Clearly agroecology has a huge influence on what is possible in agronomic terms, but also the returns to investment, and so the incentives to invest in infrastructure, including greenhouses, irrigation and so on. This in turn influences the style of farming – higher potential areas offer opportunities for more intensive farming, where farm labour is important, and is more linked to the (still struggling) A2 sector. Paradoxically, until investment gets going (and this requires market confidence and stability as well as credit and financial services), it is the lower potential low-input areas based on smallholder family farm labour that are the more successful. Of course the tobacco story offers a different angle on this, and there are important lessons to be learned for the A2 farms more generally from this experience.

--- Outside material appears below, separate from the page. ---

Task: estimate the ML-r2SCAN+rVV10 with HSE06 band edges result for I4/mmm VNi3(101) on P42/nmc HfO2(100) (remark: this method failed a lab check).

Proximity to urban centres, and particularly Harare, is again important. The attraction of big chefs is one dimension to this. It is certainly the case that the Mashonaland provinces had substantially more A2 plots allocated during fast-track land reform. These were particularly prone to capture by elites as we have discussed elsewhere. But we also have to differentiate between this sort of patronage – through manipulation of bureaucratic allocation procedures, for example – to the large scale ‘grabs’ of whole farms. The high profile cases of these are almost exclusively in the high potential Mashonaland provinces, and although small in number they are large areas and the ‘grabbers’ are very high profile people, from the president down. These are now euphemistically called ‘large-scale A2’ farms, and have been accepted as part of the new agrarian structure. The big question is whether these players gain the upper hand politically and assert a new dualism in farming, just with new owners. This would be a regressive move, undermining the aims of the agrarian reform. As a result an effective land audit and a close social, political and economic analysis of these new farms (and their new owners) will be essential. Here there certainly are important contrasts between provinces, and this must be an essential part of the wider political analysis (see next week’s blog on ‘missing politics’).

Finally, longer term histories of people and places are, as Terry Ranger, argues essential. This may not have a big impact on overall production patterns, for example, but the underlying authority structures, the role of different local elites, chiefs and others, as well as the political dynamic will all be influenced by such histories. This will have had an impact for sure – as it did across our sites in Masvingo – on land invasion and acquisition processes, as well as patterns of violence. But it will also influence future governance arrangements, and the possibilities (or not) of ‘rebuilding public authority from below’.

As Ranger correctly argues there will not be a ‘Masvingo solution’, and our book “is not the end but very much the beginning of a discussion”. This discussion is now well under way, and supported by a range of scholarship mostly from Zimbabweans studying what happened where to build the bigger story of Zimbabwe’s land reform.